The Chinese military has relocated vehicles seized from corrupt military officials to border areas for use by troops there.
“As of the end of September, all vehicles found in violation during the anti-graft campaign have been handed to troops stationed in remote border areas under harsh conditions such as Inner Mongolia, Xinjiang and Tibet,” according to China Military Online, a website owned by the People’s Liberation Army (PLA).
The report did not specify the number of vehicles or their models but said the transfer was ordered by a military meeting in June. It said the vehicles have been coated with camouflage paint and will be used for military training, war-time preparation and search and rescue purposes.

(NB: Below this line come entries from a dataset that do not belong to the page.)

DFT results

| Formula | Symmetry | Case | Functional | Remark | Strain normal to the (001) plane [%] |
|---|---|---|---|---|---|
| Sr3Hf2ZrO9 | P4/mmm | -3% biaxial strain in the (001) plane | DFT (r2SCAN) | - | 1.450 |
| tetragonal Cr2Tl | I4/mmm | ε_biax = -3% in the (001) plane | DFT (PBEsol) | - | 5.413 |
| tetragonal Na2TaNbO6 | P4/mmm | ε_biax = -3% in the (001) plane | DFT (PBE) | - | 1.090 |
| tetragonal PtNiGa2 | P4/mmm | ε_biax = +2.4% in the (001) plane | DFT (PBEsol) | - | -3.779 |
| Y3Ge6N11 | P4bm | +0.5% biaxial strain in the (001) plane | DFT (PBEsol) | - | -0.058 |
| tetragonal Sr2TiNbO6 | I4/m | ε_biax = +1.5% in the (001) plane | DFT (PBEsol) | - | -0.876 |
| defect chalcopyrite CdAl2Te4 | I-4 | -1.5% biaxial strain in the (001) plane | DFT (LDA) | - | 1.624 |
| tetragonal Sn2P | I4_1/amd | ε_biax = +1.5% in the (001) plane | DFT (PBEsol) | - | -1.062 |
| tetragonal RuCoSi2 | P4/mmm | ε_biax = +1.5% in the (001) plane | DFT (PBEsol) | - | -0.931 |
| tetragonal ZrTiO4 | I-4m2 | ε_biax = +2% in the (001) plane | DFT (PBEsol) | - | -2.515 |
| tetragonal LiAg3 | I4/mmm | ε_biax = +1% in the (001) plane | DFT (PBEsol) | - | -1.350 |
| alpha-SnO | P4/nmm | ε_biax = +1.6% in the (001) plane | PBE+D3(BJ) | - | -1.130 |
| MgHgS2 | P-4m2 | -1.2% biaxial strain in the (001) plane | DFT (PBEsol) | - | 1.889 |
| MnFePd6 | P4/mmm | +0.75% biaxial strain in the (001) plane | DFT (PBEsol) | - | -0.949 |
| tetragonal Cu6InSn | P4/mmm | ε_biax = -0.5% in the (001) plane | DFT (PBE) | - | 0.573 |
| tetragonal BaCaW2O8 | I-4 | ε_biax = -0.5% in the (001) plane | DFT (PBEsol) | - | 0.510 |
| tetragonal SrCaRu2O6 | I-42m | ε_biax = +2.4% in the (001) plane | DFT (PBE) | - | -4.288 |
| MnFeNi6 | P4/mmm | -1% biaxial strain in the (001) plane | DFT (PBE) | - | 1.094 |
| tetragonal WCu | P4/mmm | ε_biax = -3% in the (001) plane | DFT (PBEsol) | - | 4.137 |
| HfNbO4 | P-4m2 | -2% biaxial strain in the (001) plane | DFT (PBE) | - | 1.153 |
| tetragonal Hf2Zr3O10 | I4/mmm | ε_biax = +2.4% in the (001) plane | DFT (PBEsol) | - | -0.845 |
| GeHf5N8 | I-4 | +2% biaxial strain in the (001) plane | DFT (PBE) | - | -0.844 |
| tetragonal CuInGeS4 | I-4 | ε_biax = +1.2% in the (001) plane | DFT (PBE) | - | -1.373 |
| tetragonal KInSe2 | I-42d | ε_biax = -1% in the (001) plane | DFT (PBE) | - | 2.256 |
| TiVO4 | I41md | +1.5% biaxial strain in the (001) plane | DFT (PBEsol) | - | -1.083 |
| tetragonal Na2MgZnAs2 | P-4m2 | ε_biax = +2% in the (001) plane | DFT (PBEsol) | - | -1.183 |
| tetragonal SrPbZr2O6 | I-42m | ε_biax = +3% in the (001) plane | DFT (PBEsol) | - | -1.613 |
| Hf2NiCu | Amm2 | -0.5% biaxial strain in the (001) plane | DFT (PBEsol) | doubtful | 0.427 |
| tetragonal Mn3FeNi4 | P4/mmm | ε_biax = -1% in the (001) plane | DFT (PBEsol) | - | 1.668 |
| tetragonal CsY2CAs | P4mm | ε_biax = +1% in the (001) plane | DFT (PBE) | - | -0.599 |
| tetragonal NaLi2CuTiSe4 | P-42m | ε_biax = -1% in the (001) plane | DFT (PBE) | - | 0.623 |
| TiAuCu2 | P4/mmm | -2% biaxial strain in the (001) plane | DFT (PBEsol) | - | 3.057 |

Rh11La4Ba2 in P-3m1, #164, (0001) surface plane
functional: DFT (PBE)
work function φ: 1.7 eV

BiRhLi in Pnma, #62, (101) surface plane
functional: r2SCAN+rVV10
work function φ: 3.9 eV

Computed values

PBE0 run on tetragonal Pb2SnTiO6 in P4/mmm finished: calculated band gap = 4.25 eV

First-principles data

cassiterite (SnO2)
functional: PBEsol
relative energy vs. the P6422 polymorph: -483.2 meV/atom

monoclinic CsLiH4SO5 [Cm, No. 8], ε_biax = -3% in the (001) plane
functional: PBE
remark: doubtful
mh* (harmonic average over directions): 3.297 m₀

monoclinic LuGa3O6 [Cm, No. 8]
functional: PBEsol
remark: doubtful
mh* (harmonic average over directions): 0.874 m₀

trigonal TiCrN2 [P3m1, No. 156]
functional: PBE
average volume per atom: 11 A^3/atom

| Crystal | Symmetry | System | Method | Remark | E_surf [J m⁻²] |
|---|---|---|---|---|---|
| SrCuBiS3 | P21/m | (010) surface, 5.9 Å film | DFT (PBEsol) | - | 0.70 |
| tetragonal IrPd3(100) | I4/mmm, #139 | slab thickness = 3.9 Å | PET-MAD-S 1.6 (machine-learned potential) | - | 1.90 |
| tetragonal PtAg3(100) | I4/mmm, #139 | slab thickness = 4.0 Å | MACE-MPA-0 (machine-learned potential) | - | 0.97 |
| monoclinic BaScAuTe3(110) | P2_1/m, #11 | slab thickness = 11.5 Å | DFT (r2SCAN) | - | 0.37 |
| tetragonal TiRh2Al(100) | I4/mmm, #139 | slab thickness = 6.2 Å | DFT (PBEsol) | - | 2.43 |
| tetragonal LaPdBi2(100) | P4/nmm, #129 | slab thickness = 9.3 Å | PET-OMat-S (machine-learned potential) | - | 0.59 |
| Ba2Sc2Sb2P | I4/mmm | (100) surface, 7.4 Å film | DFT (PBEsol) | - | 0.75 |
| rhombohedral Ta2NbWC3(11-20) | R3m, #160 | slab thickness = 4.6 Å | optPBE-vdW | doubtful: it includes the strain energy of another functional's geometry | 3.16 |
| orthorhombic HfZrVN3(010) | Imm2, #44 | slab thickness = 4.4 Å | DFT (r2SCAN) | - | 1.57 |
| NbCu2Zn3 | P4/mmm | (110) surface, 4.0 Å film | GAM | doubtful: it includes the strain energy of another functional's geometry | 1.56 |
| hexagonal MoRuGe(11-20) | P-6m2, #187 | slab thickness = 6.3 Å | rev-vdW-DF2 | doubtful: it includes the strain energy of another functional's geometry | 2.33 |
| tetragonal CoSn2(100) | I4/mcm, #140 | slab thickness = 12.6 Å | GAM | doubtful: it includes the strain energy of another functional's geometry | 1.23 |
| tetragonal TaCuZn2(110) | P4/mmm, #123 | slab thickness = 3.9 Å | DFT (r2SCAN) | - | 1.76 |
| Co5CuAl6 | Cmmm | (010) surface, 12.1 Å film | DFT (PBEsol) | - | 2.11 |
| rhombohedral Pd2Te3(11-20) | R-3, #148 | slab thickness = 10.6 Å | DFT (r2SCAN) | - | 0.38 |
| tetragonal SrPt2GaGe(100) | P4/nmm, #129 | slab thickness = 6.5 Å | DFT (r2SCAN) | - | 0.91 |
| tetragonal Sc3BC3(110) | P4/mmm, #123 | slab thickness = 11.7 Å | DFT-LDA | doubtful: it includes the strain energy of another functional's geometry | 1.51 |
| rhombohedral Ag2Cu7(11-20) | R-3, #148 | slab thickness = 9.1 Å | hybrid DFT (HSE06) | doubtful: it includes the strain energy of another functional's geometry | 1.19 |
| hexagonal SrAgCu(11-20) | P-6m2, #187 | slab thickness = 8.9 Å | DFT (r2SCAN) | - | 0.84 |
| rhombohedral YPt2Pd3(0001) | R-3m, #166 | slab thickness = 7.0 Å | hybrid DFT (HSE06) | doubtful: it includes the strain energy of another functional's geometry | 1.47 |
| Sr2Pd | I4/mcm | (101) surface, 5.1 Å film | DFT-LDA | - | 0.70 |
| Mo2Co3Si4 | Imm2 | (010) surface, 11.6 Å film | SOGGA | doubtful: it includes the strain energy of another functional's geometry | 2.70 |
| TiPo | P63/mmc | (10-10) surface, 12.9 Å film | r²SCAN+SOC | doubtful: it includes the strain energy of another functional's geometry | -0.11 |
| cubic Co4GaSe8(001) | F-43m, #216 | slab thickness = 5.0 Å | PET-OMat-S (machine-learned potential) | - | 0.21 |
compound, system, functional, remark, log10[k(250 °C)/s⁻¹] for the adsorbed precursor state reacting
amorphous SiO2 surface with an OH density of 4.1 nm⁻², "reaction [C2H3O2]* + Ru(EtCp)(dmpd) → dmpd* + [C2H3O2]Ru(EtCp)* (Ru(EtCp)(dmpd) = (2,4-dimethylpentadienyl)(ethylcyclopentadienyl)ruthenium) at a full inhibitor layer of acetic acid (bound by AcOH + OH* → C2H3O2* + H2O; 3.4 per nm²), supercell area 1.45 nm², p_gas = 10 Pa", transition-state theory on optB88-vdW//r²SCAN+rVV10, "not checked against measurements; a higher saddle may lie on the way; crowded by its periodic images; from a constrained structure, not a true saddle; one patch of a glass that a learned potential made; the slab has a lower form; with estimated vibrations", -14.4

Vehicles used by military officials are a key area of the anti-corruption campaign, according to the website. Military regulation holds that only officers above a certain ranking can have access to passenger cars. But violations in recent years have been on the rise with officials not entitled to official cars driving around in luxury cars.
The report added that since the campaign started in late 2012, the military has said luxury cars should not have military plates and banned its officers from buying foreign made vehicles.

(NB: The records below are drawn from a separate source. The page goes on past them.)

tetragonal Au5GaMg2 (I4/mmm, tetragonal)
functional: DFT (r2SCAN)
average Mg Bader charge: 1.64 e
average Au Bader charge: -0.72 e
average Ga Bader charge: 0.31 e

orthorhombic La4O4Sb3 (Amm2, orthorhombic)
functional: DFT (r2SCAN)
average La Bader charge: 1.98 e
average Sb Bader charge: -0.82 e
average O Bader charge: -1.37 e

triclinic F19Fe10O (P1, triclinic)
functional: r2SCAN+U
average Fe Bader charge: 1.64 e
average O Bader charge: -1.21 e
average F Bader charge: -0.80 e

triclinic BaFe4HoO7 (P1, triclinic)
functional: r2SCAN+U
average Ba Bader charge: 1.58 e
average Ho Bader charge: 2.21 e
average Fe Bader charge: 1.45 e
average O Bader charge: -1.37 e

NaZnSiO3(OH) (P212121)
functional: DFT (r2SCAN)
average Na Bader charge: 0.90 e
average Zn Bader charge: 1.36 e
average H Bader charge: 0.64 e
average Si Bader charge: 3.31 e
average O Bader charge: -1.55 e

tetragonal Hf2MgNb (P4/mmm, tetragonal)
functional: DFT (r2SCAN)
average Mg Bader charge: 1.17 e
average Hf Bader charge: -0.07 e
average Nb Bader charge: -1.03 e

rhombohedral N3Pr3Se2Si (R-3, rhombohedral)
functional: DFT (r2SCAN)
average Pr Bader charge: 1.97 e
average Si Bader charge: 3.15 e
average N Bader charge: -2.12 e
average Se Bader charge: -1.35 e

orthorhombic Ba5PSb2 (Pnma, orthorhombic)
functional: r2SCAN+rVV10
average Ba Bader charge: 1.14 e
average Sb Bader charge: -1.90 e
average P Bader charge: -1.92 e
Ti5AlPb2 (I4/mcm) was studied in r2SCAN, where its rigidity modulus equals 63 GPa and its modulus of elasticity in tension equals 157 GPa.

Simulation summary

transition-state theory on optB88-vdW//r²SCAN+rVV10 run on methylated a-SiO2 (SiOCH model) with 2.8 Si-CH3 and 1.4 OH per nm², reaction O-H* + BuCCH → O-(BuCCH·H)* (BuCCH = 1-hexyne), cell footprint 1.45 nm², gas pressure set to 10 Pa (remark: r2SCAN+rVV10 missed its lab check on sticking probabilities; one patch of a glass that a learned potential made; the slab may have a lower form) finished: k_B T² d ln k/dT for the reaction from the adsorbed state at 250 °C = 1.81 eV, log k (base 10, k in s⁻¹) for the surface reaction from the adsorbed state at 250 °C = -5.5, lg(k_rev/s⁻¹), T = 250 °C = -12.4, base-10 logarithm of the reactive sticking coefficient, 250 °C = -14.2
Calculated properties

According to revPBE+D3, orthorhombic Ba₂HgS₅ [Pnma] has an atomic volume of 26.8 Å^3/atom. In the lab, it shows a volume of 27.67 Å³/atom (293 K, diffraction).

According to r2SCAN+rVV10, at 300 K with vibrations, rock-salt PbSe has an atomic volume of 29.5 Å^3/atom. As measured, it has a volume of 28.71 Å³/atom (diffraction).

At the SCAN level, rock-salt LaSe [Fm-3m] shows an atomic volume of 28.3 Å^3/atom. As measured, it has a volume of 27.82 Å³/atom (diffraction).

According to B3LYP, Ruddlesden-Popper Sr₂TiO₄ [I4/mmm] has an atomic volume of 13.8 Å^3/atom. When it is measured, the volume is 13.58 Å³/atom (diffraction).

At the r2SCAN meta-GGA level, Bi4Ge3O12 [I-43d] shows an atomic volume of 15.5 Å^3/atom. As measured, it has a volume of 15.22 Å³/atom (diffraction).

At the BLYP level, B2 TiCo shows an atomic volume of 13.7 Å^3/atom.

At the GGA-PBEsol level, cubic PdIn [Pm3̄m] shows an atomic volume of 17.1 Å^3/atom.

At the vdW-DF3-opt2 level, hexagonal Na3Sb [P63/mmc] shows an atomic volume of 28.9 Å^3/atom. In the lab, it shows a volume of 29.48 Å³/atom (diffraction).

Corruption is said to be deep-rooted in China’s million-strong army. Opportunities for bribery exist in transfer of officers and men besides procurement of weapons and supplies. Recently, a Taiwan based newspaper had published details of the ‘going rates’ for transfers, based on information provided by officials arrested on charges of corruption.
The rates vary from the Yuan equivalent of US$500 to US$15000 for various levels of job transfers. Many mid-level and senior officials are reported to have amassed huge fortunes by indulging in corruption.

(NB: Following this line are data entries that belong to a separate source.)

Calculated properties

LDA run on Mo2NbGe2 (P4/mbm) finished: theoretical VBM–CBM gap = 0.0 eV
evGW0@r2SCAN run on C2H6Zn (P2_1/c, monoclinic) finished: theoretical VBM–CBM gap = 7.0 eV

chalcopyrite AgAlS2, neutral V_Al defect, 40-atom host supercell, chemical potentials taken from the elemental phases by r2SCAN → formation energy 6.43 eV
ScCuAgAl3 [P63/mmc] by PET-OMAD-S (machine-learned potential) → Debye temperature from elastic constants 449.4 K
monoclinic Ag1 Br1 Cl1 [Cm], 2D form, 3L by HSE06+D3(BJ) → calculated energy gap 0.00 eV
W3Ru [Pm-3n], Nb substituting for W, 1 in 24 by HSE06 → DOS within ~0.4 eV of EF 0.760 states/eV per atom
hexagonal Al2 Pt3 Sc1 [P63/mmc], (10-10) surface, 3.7 Å slab by LDA → workfunction 4.43 eV
trigonal Co7 Ti5 [P-3m1] by PBEsol → elastic stiffness constant C13 145.7 GPa, elastic stiffness constant C33 344.2 GPa, elastic stiffness constant C44 57.06 GPa, maximum local spin moment 0.850 μ_B, Poisson's ratio (Voigt–Reuss–Hill average) 0.321, isotropic aggregate VP 6.560 km/s
VHf2NbC4 [C2/m] by GAM (remark: doubtful: it includes the strain energy of another functional's geometry) → enthalpy of formation -0.10 eV/atom
monoclinic Ca2 La1 O6 Sb1 [P21/c], (001) surface, 16.5 Å slab by PBEsol (remark: doubtful: the cells may differ in a second way, such as a distortion that only some of them made, so their differences needn't come from the stated change) → γ_surf 1.26 J/m2
monoclinic Mo1 Ta1 W4 [P21/m], Sc_Ta defect, 1 out of 4 by PBEsol → DOS within ~0.4 eV of EF 0.456 states/eV per atom
tetragonal In3 Mg1 Sr1 [I-4m2], (100) surface, 7.0 Å slab by r2SCAN → γ_surf 0.79 J/m2
orthorhombic Ag1 Ca6 Pd5 [Cmmm], (010) surface, 7.4 Å slab by r2SCAN+SOC (remark: doubtful) → DOS within ~0.2 eV of EF 0.311 states/eV per atom
CaZrFe4Si4 [P4/mmm] by HSE06 (remark: doubtful) → maximum local spin moment 1.300 μ_B
Ca3Pd2 [R-3] by PBEsol → DOS within ~0.4 eV of EF 0.425 states/eV per atom
trigonal C2 Hf3 N4 Zr3 [P3m1], O_C defect (next to 6 Zr), 1 out of 6 by SevenNet-0 (machine-learned potential) → ΔE_sub -3.17 eV
orthorhombic Cu3 O6 V1 [Cmc21], (100) surface, 7.9 Å slab by r2SCAN → maximum local spin moment 0.679 μ_B
Ba2SrReO6 [C2/m] by r2SCAN → volume per atom 15.7 A^3/atom
tetragonal Co3 Rh1 [P4/mmm], (110) surface, 5.4 Å slab by LDA → workfunction 4.90 eV
orthorhombic Cd1 Hg1 Te2 [Pnma], (100) surface, 11.6 Å slab by PBEsol → electron affinity χ 4.29 eV
tetragonal Al2 Au1 Ba1 Ge1 [I4mm], (100) surface, 13.3 Å slab by SOGGA → DOS within ~0.2 eV of EF 0.448 states/eV per atom
monoclinic As1 S2 Sc3 [C2/m] by PBEsol → volume per atom 18.0 A^3/atom
Ca4SnP [P4/mmm] by PBEsol → enthalpy of formation -0.77 eV/atom
tetragonal Ge1 La1 Mn1 [P4/nmm], neutral V_Ge defect, 24-atom host supercell by PBEsol+DMFT → max. long-lived d moment (PM state) 2.908 μ_B, largest instantaneous d-shell magnetic moment 3.228 μ_B
orthorhombic Ca2 O3 S1 Sr2 [Imm2] by r2SCAN → CBM effective mass 0.51 mₑ
LaBr3, (0001) film, about 11 Å thick, with Cl for the outermost Br by PBEsol → mean nearest-neighbour (NN) spacing 2.917 Å, height difference Δz between the highest and lowest atoms 9.058 Å, shortest interatomic distance between a substituted site and the remainder of the film 2.778 Å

Luxury sedans and sport utility vehicles with PLA license plates became the most visible symbol of corruption in China which President Xi Jinping vowed to bring to an end when he assumed office. These big cars zipped through red lights with flashing lights and sirens blaring by elbowing other cars.
Military officials bought luxury German, American and Japanese cars and SUVs, often with proceeds of corruption. These were fitted with military plates which the officers received thanks to their official position and then pushed their weight around on the streets of Beijing, Shanghai and other cities.
Many of these cars were also sold to non-military personnel who claimed the same privileges as military officials such as driving through toll gates without paying; not having to wait at traffic signals and even subsidized fuel.